By Stefanie Jackson – Matt Kirwan, a scientist who has conducted research on the Eastern Shore and who is an associate professor at William & Mary’s Virginia Institute of Marine Science (VIMS), recently received the Presidential Early Career Award for Scientists and Engineers (PECASE). It’s the highest honor the U.S. government can bestow upon independent researchers beginning their careers.

“The Presidential Early Career Award is further proof that Matt is one of the shining stars among our younger faculty,” said VIMS dean and director John Wells in a press release from William & Mary.

“It also helps confirm that his studies of how coastal marshes respond to sea-level rise is of the utmost importance to Virginia and the world,” he said.

Kirwan gained the attention of national news outlets for his study of “ghost forests” – desolated woodlands filled with dead trees that are often little more than bare, gray stumps, killed by saltwater intrusion due to sea level rise.

Kirwan conducts his research in part through VIMS and the Virginia Coast Reserve’s Long-Term Ecological Research project, said Cora Johnston, the site director at the Anheuser-Busch Coastal Research Center in Oyster.

The research team studies Virginia’s barrier islands, tidal marshes, lagoons, mainland watersheds, and how the coastal system responds to climate change, sea level rise, and other long-term environmental changes.

The project is funded by the National Science Foundation, which also recently honored Kirwan for his work by granting him the NSF Faculty Early Career Development award.

Since he began working for VIMS in 2013, Kirwan has authored or co-authored 18 articles that have appeared in research journals such as Nature and Science.

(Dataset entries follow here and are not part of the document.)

Computed values

Formula & Space group & Functional & ⟨ε_2^inter⟩ (800–2500 nm) \\
\hline
Mn3GeC & I4/mcm & DFT-r2SCAN & 37 \\
Th₂Ru₂Tl & Cmmm & DFT-r2SCAN & 33 \\
La₃Ru₄P₄ & Immm & DFT-r2SCAN & 30 \\
MoPd₂Pt₃ & Cmmm & DFT-r2SCAN & 69 \\
Pd5Pt6Cu & Immm & DFT-r2SCAN & 63 \\
LaYGeSe & R3m & r2SCAN+rVV10 & 14 \\
TaCoAl5 & P4/mmm & DFT-r2SCAN & 24 \\
BaGeP & Pmma & r2SCAN+rVV10 & 6.6 \\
First-principles data

Within PET-OMat-S (machine-learned potential), the Y-Mn-Ga compound YMn₂Ga₂ [I4/mmm] (remark: not the ground state) is found to have a volume of 17 Å³/atom.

Calculated properties

Mg$_3$SeTe$_2$ (space group P3m1), -0.5% biaxial strain parallel to (0001) by HSE06@PBE -> theoretical energy gap 2.65 eV
InCd$_2$SbO$_2$ (space group I4/mmm) by DFT (LDA) -> theoretical energy gap 0.00 eV
Al$_2$GaN$_3$ (space group Cm) by DFT (LDA) -> theoretical energy gap 3.40 eV; vs observed: Al2GaN3 (alloy, P63mc): band gap 4.87 eV (film, optical transmittance and reflectance)
TiHgCs$_2$F$_6$ (space group Fm$\bar{3}$m), pressurized to 3 GPa by DFT-PBEsol -> theoretical energy gap 1.74 eV
ordered Ga$_{0.5}$Al$_{0.5}$N (space group P3m1) by GW (G0W0 from PBE) -> theoretical energy gap 4.04 eV
SnGeSi2O8 (space group Cmm2), -3% biaxial strain in the (001) plane, other dimensions held by HSE06@PBE -> theoretical energy gap 5.21 eV
Zn$_4$W$_3$Nb$_3$ (space group Amm2), -2.4% biaxial strain parallel to (010) by DFT-PBEsol -> theoretical energy gap 0.00 eV
ordered In$_{0.75}$Al$_{0.25}$N (space group R3m) by LDA (VWN) (remark: doubtful: the gap is so narrow that the bands may be crossed or inverted) -> theoretical energy gap 0.03 eV
ordered PbGe$_{0.5}$Si$_{2.5}$ (space group Cm), fixed Sn$_2$GeSi$_5$ cell by DFT (LDA) -> theoretical energy gap 0.00 eV
brucite-type H$_2$CdO$_2$, -0.5% biaxial strain parallel to (0001) by TASK -> theoretical energy gap 3.53 eV; vs observed: H2CdO2 (P-3m1): band gap 4.45 eV (nanostructure, 40 nm, optical absorption)
4H-SiC (space group P6$_3$mc), -3.6% biaxial strain parallel to (0001) by DFT (LDA) -> theoretical energy gap 1.83 eV; vs observed: unstrained SiC (4H, P63mc): band gap 3.23 eV (approximate)
tetragonal TiPbO$_3$, +2% (001) biaxial strain, out-of-plane dimension fixed by B3LYP -> theoretical energy gap 3.31 eV
InAuSeTe (space group P3m1), pressurized to 6 GPa by hybrid DFT (HSE06) -> theoretical energy gap 0.00 eV
PbMg$_4$SiO$_8$ (space group F$\bar{4}$3m), +3% biaxial strain parallel to (111) by DFT-PBE -> theoretical energy gap 1.47 eV
ZnMgSi$_2$O$_6$ (space group Cm), +0.5% biaxial strain parallel to (100) by DFT (LDA) -> theoretical energy gap 3.77 eV
NiRh$_2$Ru (space group P3m1), fixed RuCo$_2$Ni cell by DFT-PBEsol -> theoretical energy gap 0.00 eV
Sn$_2$Sc$_2$Ca (space group P4mm) by GW (G0W0 from PBEsol) (remark: doubtful: the step to a band edge, which was taken from another method's bands, may not hold here) -> theoretical energy gap 0.51 eV
SnTa$_3$S$_6$ (space group P6$_3$/mcm) by WC -> theoretical energy gap 0.00 eV
ZrHfS$_2$Se$_2$, sheet, under an in-plane biaxial strain of +1% by DFT-PBE -> theoretical energy gap 0.71 eV
ordered W$_{0.5}$Mo$_{0.5}$N (space group P$\bar{3}$m1), shear strain of +3.6% between the [0001] and [11$\bar{2}$0] directions by DFT-PBEsol -> theoretical energy gap 0.00 eV
rock-salt VC by MS2 -> theoretical energy gap 0.00 eV; vs observed: band gap 0 eV (NaCl type, a metal, no gap)
ordered In$_{0.5}$Ga$_{0.5}$ (space group Aem2), +2.4% uniaxial strain parallel to [001] by DFT-PBE -> theoretical energy gap 0.00 eV
cotunnite (PbCl$_2$) (space group Pnma) by DFT (LDA) -> theoretical energy gap 3.62 eV; vs observed: band gap 4.86 eV (probably a direct gap, at an unstated temperature, from optical spectra, on microcrystals embedded in NaCl)
BeZnSeTe (space group P3m1) by hybrid DFT (HSE06) -> theoretical energy gap 2.02 eV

First-principles data

1. tetragonal Hg2Ti2O9P2 (No. 87): r²SCAN+rVV10 net magnetic moment μ 0.00 μ_B/atom
2. Na2CaTiS4 (C2): r²SCAN+rVV10 mean atomic volume 20.3 Å³/atom
3. orthorhombic TiP2S6 (No. 43): a learned potential, quasi-harmonic to first order, on a structure that the potential relaxed and DFT didn't MLIP-predicted c-axis CTE at 300 K 4.9 ×10⁻⁶ K⁻¹
4. CsCl-type TlBr: DD-RSH-CAM with spin-orbit coupling theoretical band-gap energy 2.23 eV; vs lab value: band gap = 2.68 eV (CsCl type)
5. K2Na3LiSb2 (P-4m2), gap: HSE06, wavelength: 589, thickness: 500: r²SCAN with independent particles and HSE06's gap, at 589 nm refractive index at 589 nm 3.29, double refraction for 589 nm light 0.006
6. trigonal Cs3RbTe2O6 (No. 150): the Bethe-Salpeter equation (on r²SCAN's bands) total oscillator strength f_tot of the first bright exciton 0.48 per nm³, E(S1) − E(T1) 729.4 meV, BSE-calculated electron–hole binding energy of the lowest-lying spin-singlet exciton 1.716 eV, energy of the first bright exciton relative to the lowest singlet exciton 0.000 meV
7. CsCd2Sb2 (I4/mmm): r²SCAN+rVV10 mean atomic volume 33.8 Å³/atom
8. monoclinic CsWO4H (No. 14): r2SCAN mean atomic volume 18.6 Å³/atom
{"formula": "Mo8Zn", "sg": "I4/mmm", "xc": "PET-OMat-S (machine-learned potential)", "ΔEf [eV per atom]": 0.07}
{"formula": "AsB3N2", "sg": "R32", "case": "-0.75% biaxial strain in the (0001) plane", "xc": "r2SCAN+rVV10", "cell volume per atom [A^3/atom]": 13.1}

Within BLYP, the (110) surface plane of LaHS2 (P21/m, #11) (slab thickness = 10.1 Å) is found to have a VBM depth below vacuum of 4.01 eV. Within HSE06, the (001) surface plane of Cs2PdH2 (Pnnm, #58) (slab thickness = 10.8 Å) is found to have a VBM depth below vacuum of 3.20 eV. Within PBEsol, the (100) surface plane of Mg3ZnO4 (Imm2, #44) (slab thickness = 3.5 Å) is found to have a VBM depth below vacuum of 5.22 eV. The (11-20) surface of YH2Cl (P6/mmm) (15.2 Å film) was studied in LDA, where its VBM depth below vacuum equals 4.68 eV. Within HSEsol, the (010) surface plane of MgGa2GeO6 (C2/c, #15) (slab thickness = 10.4 Å) is found to have a VBM depth below vacuum of 8.72 eV. The (11-20) surface plane of MgPbSe2 (R3m, #160) (slab thickness = 12.0 Å) was studied in PBEsol, where its VBM depth below vacuum equals 4.74 eV. Within PBEsol, the (001) surface plane of Sr2CdO3 (Immm, #71) (slab thickness = 10.4 Å) is found to have a VBM depth below vacuum of 2.82 eV. Within PBEsol, the (11-20) surface plane of Ga2NAs (R3m, #160) (slab thickness = 7.2 Å) is found to have a VBM depth below vacuum of 4.92 eV.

When the initial uptake of trichloro(cyclopentadienyl)hafnium with no inhibitor on Si(100)-(2×1):H with one H per dimer atom versus amorphous SiO2 with 4.1 OH nm⁻² (precursor pressure of 10 Pa) is calculated with transition-state theory on r2SCAN+rVV10 (no better than guessing on published processes) (remark: this method missed its lab check on sticking probabilities; first steps on ideal surfaces, not a film's selectivity; one patch of a glass that a learned potential made; the limits are for a further step that takes 1 s or no time; the slab has a lower form; this approach missed its lab check on selectivity; uptake on H-terminated Si may be too low; uptake on SiO2 may be too low), the lower limit of log10 of the uptake rate on H-terminated Si over that on SiO2 (150 °C) is -24.4, the lower limit of log10 of the uptake rate on H-terminated Si over that on SiO2 (250 °C) is -19.6, the lower limit of log10 of the uptake rate on H-terminated Si over that on SiO2 (350 °C) is -16.3, the upper limit of log10 of the uptake rate on H-terminated Si over that on SiO2 (150 °C) is -14.1, the upper limit of log10 of the uptake rate on H-terminated Si over that on SiO2 (250 °C) is -11.3 and the upper limit of log10 of the uptake rate on H-terminated Si over that on SiO2 (350 °C) is -9.3.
Simulation summary

* β-quartz GeO₂: LDA volume 15.6 Å^3/atom; vs lab value: GeO2 (P42/mnm): volume = 9.20 Å³/atom (diffraction)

DFT results

Task: estimate the BEEF-vdW result for BaCa3S4 [P4/mmm] (2 GPa).
Answer: volume 25.6 Å³/atom

Task: estimate the DFT-r2SCAN result for BaAg2PtAu [I4mm].
Answer: phonon-limited resistivity at 300 K 14.6 μΩ cm

Task: estimate the optB88-vdW result for CuAu2BiSe4 [I-42m] (remark: doubtful: it includes the strain energy of another functional's geometry).
Answer: energy of formation -0.02 eV/atom

Task: estimate the mBEEF result for AgSn4 [Ccce].
Answer: density of states within about 0.4 eV of the Fermi level 0.440 states/eV per atom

Computed values

tetragonal Ti2NbBi [P4_2/mmc], wavelength: 633, thickness: 10 / DFT (PBEsol) / average C_abs/V of a small sphere in water (λ = 400–700 nm) 12.9 μm² per μm³ / average C_abs/V of a small sphere in water (λ = 700–1350 nm) 4.62 μm² per μm³ / mean interband contribution to Im ε between 800 and 2500 nm 38.3
Cr3AlB4 [Pmmm] / DFT (r2SCAN) / average C_abs/V of a small sphere in water (λ = 400–700 nm) 13.5 μm² per μm³
Y4In2O [I4/mmm] / DFT (r2SCAN) / average C_abs/V of a small sphere in water (λ = 400–700 nm) 23.5 μm² per μm³
tetragonal palladium(II) selenide (PdSe) [P4_2/m] / DFT (r2SCAN) / average C_abs/V of a small sphere in water (λ = 400–700 nm) 13.9 μm² per μm³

Simulation summary

ωB97X-D3(BJ) predicts that the silyl-transfer reaction MoI₄ + SiH₄ → Mo(SiH₃)I₃ + HI in the gas phase has a new Mo–Si bond length in the first product of 2.46 Å, a Mayer bond order of the new Mo-Si bond in the first product of 1.02, a Hirshfeld charge of Mo in the first product of 0.30 e, a newly formed H–I bond distance in product 2 of 1.61 Å and a Mayer bond index for the H-I bond formed in the second product of 0.99.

Q: What does PW91 give for the (110) surface plane of zinc blende HgTe (4.6 Å film) (remark: doubtful: it includes the strain energy of another functional's geometry)?
A: The E_surf is 0.07 J m⁻².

Calculated properties

| formula | symmetry | system | functional | remark | result | experiment |
|---|---|---|---|---|---|---|
| BiSc15In32O72 | P3 | - | DFT-r2SCAN | - | formation energy -2.4 eV per atom | - |
| Ti13Co8Al9 | R3m | - | DFT-r2SCAN | the magnetic order is undecided | largest atomic moment 0.61 μB; magnetisation 0.05 T; size of the spin polarisation at Fermi level 2 % | - |
| Cu2HgSiTe2S2 | C2 | - | the study of doping limits (r2SCAN, against HSE06's band edges) | - | n-type doping limit below the conduction-band bottom 0.65 eV; p-type doping limit above the valence-band top -0.27 eV; higher doping limit 0.65 eV | - |
| 6H-BaFeO3 | P63/mmc | (10-11) surface | DFT-r2SCAN | - | surface energy 0.9 J/m² | - |
| CaAl2Ge2 | P-3m1 | - | DFT-r2SCAN | - | volume 21 Å³ per atom | volume = 21.68 Å³/atom (293 K, diffraction) |
| Ba2Ni5Ge4 | C2/m | - | r2SCAN+rVV10 | - | formation energy -0.5 eV per atom | - |
| CuGeSiP3 | Cm | - | DFT-PBEsol | - | calculated band gap 0.0 eV | - |
| V4AlGeC2 | P-6m2 | - | DFT-PBEsol | - | formation energy -0.6 eV per atom | - |
| Ba2CdSe3 | Pnma | - | DFT-r2SCAN | - | calculated band gap 2.1 eV | - |
| SrCa2O3 | P-3m1 | - | DD-RSH-CAM with spin-orbit coupling | - | calculated band gap 6.6 eV | - |
| antimony oxysulfide | P4/nmm | - | DFT-HSE06 | - | calculated least direct gap 0.47 eV | - |
| TcIr2 | Cmcm | (001) surface | DFT-r2SCAN | - | surface energy 2.8 J/m² | - |
| NaHo9Si6O26 | P3 | - | DFT-HSE06 | 4f levels left out | calculated least direct gap 6.21 eV; calculated band gap with spin-orbit coupling 6.20 eV | - |
| Hf5AlPb2 | I4/mcm | - | DFT-r2SCAN | - | density 12.87 g/cm³; energy above competing phases -29 meV/atom; cohesive energy 5.39 eV/atom; states at Fermi level 0.78 per eV per atom | - |
| Ba2GaGeP | P2_1/m | - | DFT-r2SCAN | - | shear modulus 15 GPa; Young's modulus 39 GPa | - |
| YCuGe | P6_3/mmc | (11-24) surface | DFT-r2SCAN | - | surface energy 1.4 J/m² | - |
| Sc4HfN5 | I4/mmm | (001) surface | DFT-r2SCAN | - | work function 2.5 eV | - |
| Cu11In9 | P2/m | (011) surface | DFT-r2SCAN | - | surface energy 1.1 J/m² | - |
| AgCdGaTe3 | C222_1 | (310) surface | the study of adsorption in HSE06+D4 (starting from r2SCAN+rVV10's structures) | - | adsorption energy of O by HSE06+D4 1.58 eV; adsorption energy of S by HSE06+D4 0.38 eV; adsorption energy of O less that of S by HSE06+D4 1.20 eV | - |
| Dy3U2Ru4 | C2/m | (20-3) surface | DFT-r2SCAN | - | surface energy 1.2 J/m² | - |
| KCuSn3 | I4mm | no spin | r2SCAN+rVV10 | - | shear modulus 18.5 GPa; Young's modulus 49.2 GPa | - |
| K4Zr5O12 | P-3m1 | - | DFT-HSE06 | - | formation energy -3.0 eV per atom | - |
| KRe2O4F7 | P2/c | (001) surface | r2SCAN+rVV10 | - | surface energy 0.1 J/m² | - |
| HgZn3S4 | Pmn2_1 | - | DFT-HSE06 | - | calculated band gap 2.5 eV | - |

PBEsol0 run on ordered Na0.75Li0.25Ge2N3 (space group Cm, No. 8) (remark: doubtful: it includes the strain energy of another functional's geometry) finished: energy of mixing from LiGe2N3 and NaGe2N3 in the Cmc21 structure = 10.56 meV/atom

Calculated properties

BiPTe3 (R3m)
functional: r²SCAN+rVV10
computed smallest direct gap: 0.508 eV

Cu₃CoC₆N₆ (No. 162), on the lattice of CoAg3C6N6
functional: DFT (PBEsol)
computed smallest direct gap: 2.283 eV

TeSe₃O (No. 1)
functional: hybrid DFT (HSE06)
computed smallest direct gap: 1.988 eV

Au₂SrBaS₂H₂ (No. 99)
functional: DFT (r2SCAN)
computed smallest direct gap: 0.805 eV

Mg4Sn3S7 (Imm2), at 2 GPa
functional: hybrid DFT (HSE06)
computed smallest direct gap: 1.044 eV

InZnSbTe (No. 160), on the lattice of ZnInAsTe
functional: DFT (LDA)
computed smallest direct gap: 0.673 eV

Ga₂S₃ (No. 166), at 1.5 GPa
functional: HSE06+D3(BJ)
computed smallest direct gap: 1.397 eV
experiment: Ga2S3 (Cc) at ambient pressure: band gap 3.4 eV

KSrP (P4/nmm)
functional: hybrid DFT (HSE06)
computed smallest direct gap: 1.869 eV
hole eff. mass (directional harmonic avg.): 0.929 mₑ
optical transition energy (median): 4.432 eV

HgBr₂ (No. 36), at 3 GPa
functional: optB88-vdW
computed smallest direct gap: 1.744 eV
experiment: HgBr2 (Cmc21) at ambient pressure: band gap 3.6 eV (diffuse reflectance)

C₂F₆Hg₂O₆S₂ (No. 2), at 1.5 GPa
functional: mBJ
computed smallest direct gap: 4.586 eV

AlGaBAs₃ (No. 8)
functional: HSE03
computed smallest direct gap: 1.553 eV
hole eff. mass (directional harmonic avg.): 0.203 mₑ

InCuTe₂ (No. 31), +3% biaxial strain in the (001) plane, other dimensions held
functional: HISS
computed smallest direct gap: 0.690 eV
strain energy per atom: 15.70 meV per atom
half-trace of the in-plane stress tensor (compression negative): 2.546 GPa
experiment: unstrained InCuTe2 (I-42d): band gap 0.95 eV

Hg₃MgS₂Se₂ (No. 160)
functional: M08-HX
computed smallest direct gap: 2.834 eV

C₆H₃F₃ (No. 15), at 4.5 GPa
functional: HSE12
computed smallest direct gap: 5.699 eV

CSe₂ (No. 64), at 3 GPa
functional: DD-r²SCANH
computed smallest direct gap: 2.509 eV

InFeRuTa (No. 216)
functional: hybrid DFT (HSE06)
computed smallest direct gap: 1.223 eV
G_VRH: 134.8 GPa
Hill Young's modulus EH: 338.3 GPa
elastic stiffness constant C11: 384.9 GPa
elastic stiffness constant C12: 152.2 GPa
elastic stiffness constant C44: 148.8 GPa

Ge₆SnTe₈ (No. 148)
functional: hybrid DFT (HSE06)
computed smallest direct gap: 0.499 eV

HgZn₂Se₂Te (No. 8)
functional: TPSSh
computed smallest direct gap: 1.118 eV

SnGa₂MgN₄ (No. 25)
functional: DD-RSH-CAM
computed smallest direct gap: 1.878 eV

B₄NP₂As (No. 156), at 2.5 GPa
functional: r²SCAN0
computed smallest direct gap: 1.410 eV

AsFCl₂ (No. 8)
functional: PBE0
computed smallest direct gap: 5.544 eV

HgZn₅SSe₅ (No. 146)
functional: M05-2X
computed smallest direct gap: 4.478 eV

double perovskite WCdBa₂O₆
functional: AM05
computed smallest direct gap: 3.340 eV

HfTiS2Se2 (P-3m1)
functional: HSE06+D3(BJ)
remark: doubtful
computed smallest direct gap: 0.342 eV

compound; case; functional; length of the new Si-C bond in the product [Å]
otherwise hydrogen-covered (0001) face of 4H-SiC with bilayer steps; "reaction SiH2(g) → SiH2* (addition to dangling bonds; one Si atom bonds to the bare site) at a bare C atom at a step's edge, next to an H-covered C atom, in-plane cell area 2.62 nm²"; r2SCAN+rVV10; 1.89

Calculated properties

- Ti(CH3CH(CH3)O)2 adsorbed on Si-terminated C49-TiSi2(021) (axes a < c < b): rev-vdW-DF2 (remark: the surface itself rearranges) shortest bond from adsorbate Ti to surface Si 2.51 Å, shortest bond from adsorbate Ti to surface Ti 3.05 Å, shortest bond from adsorbate O to surface Ti 2.02 Å, C-C bond length within the adsorbate 1.52 Å, longest Ti-O bond length within the adsorbate 1.96 Å, longest C-O bond length within the adsorbate 1.47 Å
- Ti(OMe)4 adsorbed on bare Si(100), with buckled dimers (p(2×2)), molecular adsorption, coverage 0.85 nm⁻²: r²SCAN+rVV10 shortest bond from adsorbate Ti to surface Si 2.91 Å, shortest bond from adsorbate O to surface Si 1.78 Å, largest change in Ti-O bond length on adsorption 0.282 Å, largest change in C-O bond length on adsorption 0.044 Å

Computed values

formula	case	theory	remark	molecular E_ads, negative for exothermic adsorption [eV]
OH-terminated amorphous SiO2 (4.1 OH nm⁻²)	pentakis(dimethylamido)tantalum adsorbed on a full inhibitor layer of acetic acid (bound by AcOH + OH* → C2H3O2* + H2O; 3.4 per nm²), less one molecule per cell,, in-plane cell area 1.45 nm²	ωB97M-V//r2SCAN+rVV10	not checked against measurements; one patch of a glass that a learned potential made; the slab has a lower form	-0.90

Calculated properties

crystal	case	functional	remark	lower limit of log10 of the uptake rate on Cu(111) over that on SiOCH (250 °C)	upper limit of log10 of the uptake rate on Cu(111) over that on SiOCH (250 °C)
bare Cu(111) versus methylated amorphous SiO2 (a model of SiOCH), with 2.8 Si-CH3 and 1.4 OH per nm²	initial uptake of tricarbonyl(2,3-dimethylbutadiene)ruthenium after the inhibitor butanethiol (100 Pa; a full layer wherever it stays), precursor at 10 Pa	transition-state theory on rev-vdW-DF2//r2SCAN+rVV10 (no better than guessing on published processes)	this method missed its lab check on sticking probabilities; first steps on ideal surfaces, not a film's selectivity; one patch of a glass that a learned potential made; the limits are for a further step that takes 1 s or no time; the slab may have a lower form; this approach missed its lab check on selectivity; uptake on Cu(111) is rough; uptake on SiOCH may be too low	-38.0	-35.5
crystal & space group & case & method & result \\
\hline
As1 B24 Ti11 & R-3m, #166 & - & r2SCAN meta-GGA & mean atomic volume 8.7 Å3/atom \\
SrEuMnO4 & I4mm & - & r2SCAN meta-GGA & shear modulus G 82 GPa; Young's modulus 208 GPa \\
Ag2 Al2 S3 Se1 & C2, #5 & temperature: 300, carriers: holes, doping: 19 & r2SCAN meta-GGA & best-to-worst-axis S²σ ratio at 300 K from AMSET, at the hole concentration that maximises the best-axis S²σ 2.6; peak p-type ZT at 300 K with an assumed lattice thermal conductivity 0.39; hole deformation potential 1.3 eV; electronic contribution to the dielectric constant as entered in AMSET 5.5; εs (AMSET input) 7.9 \\
Re5 Ta6 Ti1 & P4/mmm, #123 & - & r2SCAN+rVV10 & heat of formation -0.47 eV/atom \\
Co3 Ni9 Ti4 & P-6m2, #187 & - & r2SCAN meta-GGA & heat of formation -0.38 eV/atom \\
N6 Sr3 W2 & I4/mmm, #139 & - & r2SCAN+rVV10 & magnetic moment per atom 0.00 μ_B/atom \\
Fe6BP & C2 & (10-1) surface & RPBE & ΔE_ads of undissociated N2 at the RPBE level -0.36 eV \\
GdBiTe3 & R3m & - & r2SCAN meta-GGA & magnetic moment per atom 0.00 μ_B/atom \\
sphalerite ZnSe & - & - & r2SCAN meta-GGA & hydrogenic donor binding energy 20.3 meV; effective donor Bohr radius aD 37.5 Å; static permittivity εs in the screened Coulomb potential of a point charge 9.5 \\
ordered In0.75Ga0.25Bi(310) surface & P-43m, #215 & - & r2SCAN+rVV10 & surface formation energy 0.50 J m⁻² \\
Cu16 Mo7 O32 Te1 & I222, #23 & - & r2SCANh & mean atomic volume 14.6 Å3/atom \\
Cu3 P1 S2 Se2 & Pmn21, #31 & Si-for-P substitution (Si_P) & the study of a defect (r2SCAN, against HSE06's band edges) & formation energy of the defect with the Fermi level at mid-gap, under growth conditions that favour it -0.21 eV \\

WMo3S8 (space group P-6m2) by r²SCAN+rVV10 → first moment of the normalized tungsten partial phonon density of states 177 cm⁻¹, first moment of the normalized molybdenum partial phonon density of states 247 cm⁻¹, first moment of the normalized sulfur partial phonon density of states 326 cm⁻¹
barium silver germanide (BaAg2Ge2) (space group I4/mmm, #139) by r2SCAN → first moment of the normalized barium partial phonon density of states 93 cm⁻¹, first moment of the normalized silver partial phonon density of states 81 cm⁻¹, first moment of the normalized germanium partial phonon density of states 135 cm⁻¹
gadolinium manganese aluminum sulfide (Gd3MnAlS7) (space group P63, #173) by r2SCAN → first moment of the normalized gadolinium partial phonon density of states 98 cm⁻¹, first moment of the normalized manganese partial phonon density of states 150 cm⁻¹, first moment of the normalized aluminum partial phonon density of states 339 cm⁻¹, first moment of the normalized sulfur partial phonon density of states 238 cm⁻¹
InVO5P (space group P-1, #2) by r²SCAN+U → first moment of the normalized indium partial phonon density of states 132 cm⁻¹, first moment of the normalized vanadium partial phonon density of states 304 cm⁻¹, first moment of the normalized phosphorus partial phonon density of states 641 cm⁻¹, first moment of the normalized oxygen partial phonon density of states 504 cm⁻¹
Si7C (space group P-43m) by r2SCAN → phonon band center 374 cm⁻¹, first-moment Debye temperature 717 K, widest phononic band gap 59 cm⁻¹, E_ZPE 69.5 meV/atom, specific heat capacity at constant volume cV (T = 298 K) 0.720 J/g·K
Li3SbS3 (space group Pna21) by r2SCAN → first moment of the normalized lithium partial phonon density of states 287 cm⁻¹, first moment of the normalized antimony partial phonon density of states 123 cm⁻¹, first moment of the normalized sulfur partial phonon density of states 208 cm⁻¹
intermetallic EuGaSn (space group P63/mmc, #194) by r2SCAN → first moment of the normalized europium partial phonon density of states 84 cm⁻¹, first moment of the normalized gallium partial phonon density of states 141 cm⁻¹, first moment of the normalized tin partial phonon density of states 110 cm⁻¹
LaYS3 (lanthanum yttrium sulfide) (space group Pnma, #62) by r²SCAN+rVV10 → first moment of the normalized lanthanum partial phonon density of states 99 cm⁻¹, first moment of the normalized yttrium partial phonon density of states 157 cm⁻¹, first moment of the normalized sulfur partial phonon density of states 216 cm⁻¹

He teaches two courses at VIMS, principles of geological oceanography and wetland geomorphology and ecology. He also mentors three undergraduates, two doctoral students, and two post doctoral fellows.

Kirwan is a 2002 graduate of the College of William & Mary with a bachelor’s degree in geology. He received his doctorate degree from Duke University in 2007.

He is one of three William & Mary scholars to have won the PECASE since the award’s inception in 1996.

The Trump administration held a ceremony to honor the 2019 PECASE winners July 25, across the street from the White House at the Daughters of the American Revolution’s Constitution Hall.

Kirwan said, “I’m so excited and grateful for this award. It was a completely unexpected honor to be recognized by the White House and in the company of such great scientists.”